In terms of its contents and structure, this book is a pretty rambling and repetitive series of essays that largely repeats leftist talking points from a Balkan point of view. The authors clearly believe that they are writing to people who are in fundamental agreement with them, as they save their harshest rhetoric for mainstream politicians, bankers with human faces, Catholic priests as pedophiles, the Judeo-Christian God and both law and grace, and those who destroy Communist statues. Considering that I identify far more with most of those who the authors are attacking than with Occupy activists and Communists and others of that ilk, this book was definitely not calculated to appeal to me. When it comes to what the writers suggest, this book offers more of the same discredited policies of the left–support unrestricted immigration to destabilize existing regimes, support a powerful Russia, increase bankrupt policies of social welfare, default on debts, and so on. Over and over again the authors point to Venezuela and other South American kerplunkistans as a hope for European socialists faced with a rising tide of discontent over austerity but unable to channel it into electoral victory.
Personally, I find books like this, as tedious and as bad as they are, to be far more worthwhile than books written by leftists to those who are of other worldviews.

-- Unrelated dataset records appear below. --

DFT results

Formula  Symmetry  Method  Absorption of a small sphere in water (400 to 700 nm) [μm²/μm³]  Absorption of a small sphere in water (700 to 1350 nm) [μm²/μm³]
Mg$_2$Pd$_3$Zn$_3$  Pmmm  r²SCAN  29  2.0
ZnInAl  P21/m  r²SCAN  5.6  2.0
Y2RhSi3  P6/mmm  r²SCAN  15  6.4
Ni5CuGa4  P4/mmm  r²SCAN  26  6.4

1. Tl3NbS4 (I-43m): r²SCAN+rVV10 density 6.22 g/cm³, energy above competing phases -39 meV/atom, cohesive energy 4.04 eV/atom
2. CaMg2CdS4 (Pmn21, orthorhombic): DFT (r2SCAN) density 2.71 g/cm³, energy above competing phases 97 meV/atom, cohesive energy 3.86 eV/atom
3. FeS2O6F2 (P-1, triclinic): r²SCAN+U density 2.68 g/cm³, energy above competing phases -23 meV/atom
4. NaGeO(AsO4) (C2/c): DFT (r2SCAN) density 4.70 g/cm³, energy above competing phases -6 meV/atom, cohesive energy 4.46 eV/atom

First-principles data

Compound, Space group, Functional, Volume [Å³ per atom], measured
tetragonal CdZr₃, I4/mmm, GGA-PBEsol, 21.3, -
triclinic Al₅In₃Be₄S₁₆, P1, r2SCAN meta-GGA, 20.7, -
monoclinic GaLuLa₂O₆, P2₁/c, GGA-PBE, 13.6, -
cubic MnHgCs₂Cl₆, Fm-3m, r2SCAN+U, 28.5, -
orthorhombic LiRb₂AsO₄, Cmc2₁, r2SCAN meta-GGA, 16.7, volume 16.88 Å³/atom (diffraction)
monoclinic Mg₂O₃H₃Br, P2₁/m, GGA-PBE, 12.7, -
trigonal Bi₂EuSrLi₂, P-3m1, r2SCAN meta-GGA, 28.9, -
Ba2CeTaO6, C2/m, r2SCAN+U, 16.0, -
- amorphous InGaZnO4 of low density (5.24 g/cm³), O atom (bonded to 1 In, 1 Ga and 1 Zn; to 2 In, 1 Ga and 1 Zn without the defect; 2.74 Å from the defect) at an O vacancy holding one H (charge +1; as H on metal; the missing O was bonded to 1 In, 2 Ga and 1 Zn; nearest metals Ga at 2.0 Å, Ga at 2.0 Å, Zn at 2.1 Å, In at 2.4 Å and Zn at 3.7 Å): HSE06 on r2SCAN geometries (remark: such values missed their lab check; a learned potential made the glass; the structure isn't a minimum in HSE06) nuclear quadrupole coupling constant C_Q of ¹⁷O 4.62 MHz
- a-InGaZnO (In:Ga:Zn = 3:1:1), O atom (bonded to 1 In, 1 Ga and 1 Zn at 1.80 to 2.17 Å), pristine, quenched model 4: r2SCAN with semicore states (remark: such values missed their lab check; a learned potential made the glass) nuclear quadrupole coupling constant C_Q of ¹⁷O 4.78 MHz
- amorphous In-Ga-Zn oxide (In:Ga:Zn = 1:3:6), O atom (bonded to 1 Ga and 2 Zn; 3.23 Å from the defect) at an O vacancy holding one H (charge +1; as H on metal; the missing O was bonded to 2 Ga and 2 Zn; nearest metals Ga at 1.9 Å, Zn at 2.1 Å, Zn at 2.5 Å, Ga at 3.0 Å and Zn at 3.1 Å): HSE06 on r2SCAN geometries (remark: such values missed their lab check; a learned potential made the glass) nuclear quadrupole coupling constant C_Q of ¹⁷O 5.13 MHz
- a-InGaZnO (In:Ga:Zn = 2:2:1), O atom (bonded to 1 In, 1 Ga and 1 Zn at 1.84 to 2.14 Å), pristine, quenched model 2: HSE06 on r2SCAN geometries (remark: such values missed their lab check; a learned potential made the glass) nuclear quadrupole coupling constant C_Q of ¹⁷O 4.90 MHz
- a-InGaZnO (In:Ga:Zn = 4:1:1), O atom (bonded to 2 In and 1 Ga; 2.82 Å from the defect) at interstitial H (charge -1; as a hydroxyl; nearest metals In at 2.4 Å, In at 2.4 Å, In at 2.5 Å, In at 2.9 Å and Ga at 3.0 Å): HSE06 on r2SCAN geometries (remark: such values missed their lab check; a learned potential made the glass; metals trap two of the electrons, and in HSE06 such forms are almost never as stable as charge +1; includes a lasting rearrangement of the glass) nuclear quadrupole coupling constant C_Q of ¹⁷O 5.65 MHz
- amorphous In-Ga-Zn oxide (In:Ga:Zn = 2:1:1), O atom (bonded to 2 In and 1 Ga; 3.73 Å from the defect) at an O vacancy (charge 0; the missing O was bonded to 2 In and 1 Ga; nearest metals Ga at 1.6 Å, In at 1.9 Å, In at 2.6 Å, Zn at 2.7 Å and Zn at 2.9 Å): LAK on r2SCAN geometries (remark: such values missed their lab check; a learned potential made the glass) nuclear quadrupole coupling constant C_Q of ¹⁷O 5.49 MHz
- a-InGaZnO (In:Ga:Zn = 4:2:3), O atom (bonded to 2 In and 2 Zn at 1.96 to 2.12 Å), pristine, quenched model 4: LAK on r2SCAN geometries (remark: such values missed their lab check; a learned potential made the glass) nuclear quadrupole coupling constant C_Q of ¹⁷O -1.54 MHz
- amorphous In-Ga-Zn oxide (In:Ga:Zn = 1:3:2), O atom (bonded to 1 In, 1 Ga and 1 Zn; to 1 In, 2 Ga and 1 Zn without the defect; 3.12 Å from the defect) at an O vacancy (charge 0; the missing O was bonded to 3 In and 1 Ga; nearest metals Ga at 1.7 Å, In at 2.2 Å, In at 2.5 Å, In at 2.6 Å and Zn at 3.1 Å): HSE06 on r2SCAN geometries (remark: such values missed their lab check; a learned potential made the glass) nuclear quadrupole coupling constant C_Q of ¹⁷O 5.78 MHz
- amorphous Ga-Zn-O with Ga:Zn = 1:2, O atom (bonded to 1 Ga and 3 Zn at 1.86 to 2.10 Å), pristine, quenched model 1: LAK on r2SCAN geometries (remark: such values missed their lab check; a learned potential made the glass) nuclear quadrupole coupling constant C_Q of ¹⁷O -1.75 MHz
- amorphous Ga-Zn-O with Ga:Zn = 2:1, O atom (bonded to 3 Ga; 2.94 Å from the defect) at interstitial H (charge -1; as a hydroxyl; nearest metals Ga at 2.4 Å, Zn at 2.4 Å, Ga at 2.7 Å, Ga at 2.9 Å and Ga at 2.9 Å): LAK on r2SCAN geometries (remark: such values missed their lab check; a learned potential made the glass; metals trap two of the electrons, and in HSE06 such forms are almost never as stable as charge +1; includes a lasting rearrangement of the glass) nuclear quadrupole coupling constant C_Q of ¹⁷O 4.38 MHz
- a-InGaZnO (In:Ga:Zn = 1:4:1), O atom (bonded to 3 Ga and 1 Zn; 3.10 Å from the defect) at interstitial H (charge -1; as H on metal; nearest metals Zn at 1.6 Å, Ga at 1.8 Å, Ga at 2.7 Å, Ga at 3.4 Å and Ga at 3.4 Å): LAK on r2SCAN geometries (remark: such values missed their lab check; a learned potential made the glass; usually not the lowest form at this charge; the sign means little, as η is near 1) nuclear quadrupole coupling constant C_Q of ¹⁷O -2.26 MHz
- a-InGaZnO (In:Ga:Zn = 10:1:1), O atom (bonded to 3 In and 1 Zn; 2.61 Å from the defect) at interstitial H (charge -1; as H on metal; nearest metals In at 1.7 Å, In at 2.2 Å, Zn at 2.3 Å, Zn at 3.4 Å and In at 3.5 Å): HSE06 on r2SCAN geometries (remark: such values missed their lab check; a learned potential made the glass; usually not the lowest form at this charge; includes a lasting rearrangement of the glass) nuclear quadrupole coupling constant C_Q of ¹⁷O -1.53 MHz
- a-InGaZnO (In:Ga:Zn = 2:1:2), O atom (bonded to 2 In, 1 Ga and 1 Zn; 2.87 Å from the defect) at interstitial H (charge +1; as a hydroxyl; nearest metals Ga at 2.3 Å, Zn at 2.5 Å, In at 2.5 Å, Ga at 2.6 Å and Zn at 2.9 Å): LAK on r2SCAN geometries (remark: such values missed their lab check; a learned potential made the glass) nuclear quadrupole coupling constant C_Q of ¹⁷O 2.53 MHz
- amorphous In-Ga oxide (In:Ga = 3:1), O atom (bonded to 3 In; 3.25 Å from the defect) at an O vacancy (charge +2; the missing O was bonded to 2 In and 2 Ga; nearest metals In at 2.2 Å, Ga at 2.4 Å, In at 2.5 Å, Ga at 2.6 Å and Ga at 3.4 Å): LAK on r2SCAN geometries (remark: such values missed their lab check; a learned potential made the glass; includes a lasting rearrangement of the glass) nuclear quadrupole coupling constant C_Q of ¹⁷O 3.63 MHz
- amorphous In-Ga-O with In:Ga = 1:1, O atom (bonded to 3 In and 1 Ga; 3.25 Å from the defect) at interstitial H (charge +1; as a hydroxyl; nearest metals Ga at 2.4 Å, In at 2.7 Å, In at 2.8 Å, Ga at 3.1 Å and Ga at 3.3 Å): r2SCAN (remark: such values missed their lab check; a learned potential made the glass) nuclear quadrupole coupling constant C_Q of ¹⁷O 3.38 MHz, ηQ 0.75
- amorphous In-Zn-O with In:Zn = 2:1, O atom (bonded to 2 In and 1 Zn at 1.99 to 2.05 Å), pristine, quenched model 1: HSE06 on r2SCAN geometries (remark: such values missed their lab check; a learned potential made the glass) nuclear quadrupole coupling constant C_Q of ¹⁷O 4.94 MHz
- amorphous In-Ga-Zn oxide (In:Ga:Zn = 3:1:2), O atom (bonded to 2 In and 2 Zn; 2.72 Å from the defect) at interstitial H (charge -1; as H on metal; nearest metals In at 1.8 Å, In at 2.0 Å, In at 2.8 Å, In at 3.0 Å and In at 3.4 Å): r2SCAN (remark: such values missed their lab check; a learned potential made the glass; usually not the lowest form at this charge; includes a lasting rearrangement of the glass) nuclear quadrupole coupling constant C_Q of ¹⁷O 1.54 MHz, ηQ 0.85
- a-InGaZnO (In:Ga:Zn = 1:1:4), O atom (bonded to 1 In, 1 Ga and 1 Zn; 3.77 Å from the defect) at an O vacancy (charge +2; the missing O was bonded to 1 In, 1 Ga and 1 Zn; nearest metals Ga at 1.9 Å, In at 2.1 Å, Zn at 2.3 Å, Zn at 3.2 Å and Zn at 3.3 Å): HSE06 on r2SCAN geometries (remark: such values missed their lab check; a learned potential made the glass; includes a lasting rearrangement of the glass) nuclear quadrupole coupling constant C_Q of ¹⁷O 5.79 MHz
- amorphous form of In₂O₃, O atom (bonded to 4 In at 2.11 to 2.59 Å) (the higher in coupling of 2 such), pristine, quenched model 4: r2SCAN with semicore states (remark: such values missed their lab check; a learned potential made the glass) nuclear quadrupole coupling constant C_Q of ¹⁷O 3.76 MHz
- amorphous form of Ga₂O₃, O atom (bonded to 3 Ga; 3.23 Å from the defect) at interstitial H (charge +1; as a hydroxyl; nearest metals Ga at 2.5 Å, Ga at 2.7 Å, Ga at 2.8 Å, Ga at 2.8 Å and Ga at 2.8 Å): LAK on r2SCAN geometries (remark: such values missed their lab check; a learned potential made the glass) nuclear quadrupole coupling constant C_Q of ¹⁷O 6.21 MHz
- amorphous In-Zn-O with In:Zn = 1:1, O atom (bonded to 1 In and 3 Zn; 2.71 Å from the defect) at interstitial H (charge -1; as H on metal; nearest metals Zn at 1.8 Å, In at 1.9 Å, Zn at 2.0 Å, Zn at 3.0 Å and In at 3.1 Å): LAK on r2SCAN geometries (remark: such values missed their lab check; a learned potential made the glass; it may ionize in a larger cell; usually not the lowest form at this charge) nuclear quadrupole coupling constant C_Q of ¹⁷O 1.98 MHz
- a-InGaZnO (In:Ga:Zn = 2:3:1), O atom (bonded to 1 In, 1 Ga and 2 Zn; 3.18 Å from the defect) at an O vacancy (charge 0; the missing O was bonded to 1 In, 1 Ga and 1 Zn; nearest metals Ga at 1.4 Å, Zn at 2.0 Å, In at 2.0 Å, In at 3.3 Å and Zn at 3.4 Å): HSE06 on r2SCAN geometries (remark: such values missed their lab check; a learned potential made the glass) nuclear quadrupole coupling constant C_Q of ¹⁷O -2.88 MHz
- a-InGaZnO (In:Ga:Zn = 2:1:3), O atom (bonded to 2 In and 2 Zn at 2.02 to 2.22 Å), pristine, quenched model 1: r2SCAN (remark: such values missed their lab check; a learned potential made the glass) nuclear quadrupole coupling constant C_Q of ¹⁷O 3.04 MHz, ηQ 0.65
- amorphous Ga-Zn-O with Ga:Zn = 1:1, O atom (bonded to 2 Ga and 1 Zn; 3.51 Å from the defect) at interstitial H (charge +1; as a hydroxyl; nearest metals Zn at 2.3 Å, Zn at 2.4 Å, Zn at 2.5 Å, Zn at 2.8 Å and Zn at 3.2 Å): LAK on r2SCAN geometries (remark: such values missed their lab check; a learned potential made the glass) nuclear quadrupole coupling constant C_Q of ¹⁷O 5.30 MHz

Calculated properties

We ran rev-vdW-DF2 on r2SCAN+rVV10 geometries on the reaction Si-C + H2O → Si-OH + H-C of one molecule with one Si-C bond in OSG (SiCOH) with a Si-CH2-Si to Si-O-Si ratio of 1:3 (Si32C16O48H32 cell) (attack on Si bonded to 3 O and 1 C, cleaving one typical 1.86 Å bond to C that carries 2 H and 2 Si, at 106°, 109° and 117° to that bond) (remark: not checked against measurements; the glass is a bond-switching model) and found that its reactant complex energy with respect to the isolated molecule and the empty glass is -0.37 eV.

When hexagonal close-packed Os is calculated with DFT-r2SCAN (remark: not checked against measurements), the EPC constant λ is 0.439, the electron–phonon transport coupling parameter λ_tr for current along a is 0.512, the λ_tr,c is 0.474 and the Allen-Dynes logarithmic average phonon frequency is 19.8 meV. Experiment gives it an electron–phonon coupling constant of 0.39 (empirical, from tunnelling, Tc and specific heat).

When Cu migration by the vacancy mechanism in TiN [Fm-3m] (on N's site, paired with a vacancy of N) is calculated with optB86b-vdW on r2SCAN geometries (remark: the same calculation in r2SCAN missed its lab check), the diffusion activation energy at constant vacancy concentration is 2.84 eV.

When the reaction O-Hf(NEt2)3* + H2O + H2O → O-Hf(NEt2)2(OH)* + HNEt2 + H2O (co-reactant's ligand exchange; following O-H* + Hf(NEt2)4 → O-Hf(NEt2)3* + HNEt2; the grafted Hf is bonded to one O and one OH of the surface) on OH-terminated α-cristobalite SiO2(101), 4.9 single SiOH/nm² (1.63 nm² surface cell) is calculated with r2SCAN+rVV10, the ZPE contribution to the surface reaction barrier E_a, referenced to the adsorbed reactant is -0.08 eV, the zero-point vibrational energy (ZPVE) correction to the TS energy, relative to the separated reactants is 0.13 eV and the zero-point correction to the co-adsorption energy of both molecules before reaction is 0.21 eV.

We ran harmonic transition-state theory on r2SCAN+rVV10//rev-vdW-DF2 on the reaction RhCp(CO)2* → RhCp(CO)* + CO* on Rh(111) precovered with 5.1 H per nm² (1.57 nm² cell) (remark: the same calculation in rev-vdW-DF2 missed its lab check on clean surfaces' barriers; the slab's lower magnetic state isn't used; may be too fast, as any rise to the separated fragments isn't counted) and found that its log10 k_fwd (s⁻¹) at 200 °C is 11.6, its log10 k_fwd (s⁻¹) at 300 °C is 11.8, its log10 k_fwd (s⁻¹) at 400 °C is 12.0 and its log10 of the unblocked reaction probability per gas-surface encounter at 300 °C (no blocking by the layer) is 0.0.

When a Ge_N center in β-Si3N4 (at the N site with 3 Si neighbors (average distance 1.74 Å), spin moment 0 μB in the +3 charge state and 1 μB in the +2 charge state, with the +2 charge state in a metastable structure) is calculated with DFT-r2SCAN (remark: it has rearranged away from the named sites; one charge is never the lowest (negative U)), the configuration coordinate displacement ΔQ for the +3/+2 transition is 3.88 amu^½ Å and the peak atomic displacement for the +3/+2 charge-state pair is 0.41 Å.

When the reaction Ru(acac)2(CO)2* → Ru(CH3C(O)CHC(CH2)O)(acac)(CO)2* + H* on Ru(0001) precovered with 12.6 Si per nm² (1.59 nm² cell, acac: acetylacetonate) is calculated with harmonic transition-state theory on rev-vdW-DF2 (remark: this method missed its lab check on clean surfaces' barriers; the surface itself rearranges; an adsorbed state may be short-lived; the layer has a lower arrangement that the search missed; the barrier may be far too high, as the path may not begin at the reactant's lowest pose; the layer rearranges into a lower form than its reference; the search may have missed a lower arrangement of the layer; only an estimate, as no saddle converged; may be too fast, as any rise to the separated fragments isn't counted), the log10 k_fwd (s⁻¹) at 200 °C is 5.6, the log10 k_fwd (s⁻¹) at 300 °C is 6.4 and the log10 k_fwd (s⁻¹) at 400 °C is 7.0.

We ran transition-state theory on HSE06-D3(BJ)//r2SCAN+rVV10 on the reaction [C2H5O]* + Hf(NMe2)4 → NMe2* + [C2H5O]Hf(NMe2)3 (Hf(NMe2)4 = tetrakis(dimethylamido)hafnium) at a full inhibitor layer of ethanol (bound by EtOH + OH* → C2H5O* + H2O; 5.4 per nm²), less one molecule per cell, on amorphous Al2O3 with 7.2 OH per nm² (1.11 nm² cell, gas at 10 Pa) (remark: not checked against measurements; from a constrained structure, not a true saddle; one patch of a glass that a learned potential made; the separated products may be too high; the slab has a lower form; with estimated vibrations) and found that its log10 of the net turnover frequency in s⁻¹ at 150 °C, neglecting competing reactions is -11.2, its log10 of the net turnover frequency in s⁻¹ at 250 °C, neglecting competing reactions is -10.1 and its log10 of the net turnover frequency in s⁻¹ at 350 °C, neglecting competing reactions is -9.3.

There is something refreshingly brazen about the hypocrisy here, something that demonstrates just how little unrepentant former Communists and their acolytes have learned from the catastrophic failure of socialism and Communism wherever it is tried. While the authors argue that the left needs a certain confidence in order to recover its power, and looks in contemporary hard times as as way of gaining power, there is perhaps more cause to suspect that the politics of the left remain discredited and the refusal to admit the failure is keeping them from moving forward. The fact that the writers show a great deal of scorn for moderate leftists of the kind of Labor’s third way or Obama suggests that these are people who don’t want to be a part of a mainstream and certainly do not want anything approaching a Christian mindset, but want to continue the Cold War in a new phase. Lacking powerful state sponsors, they write books and whine about it. This way only readers, and not the populations of nations, suffer as a result.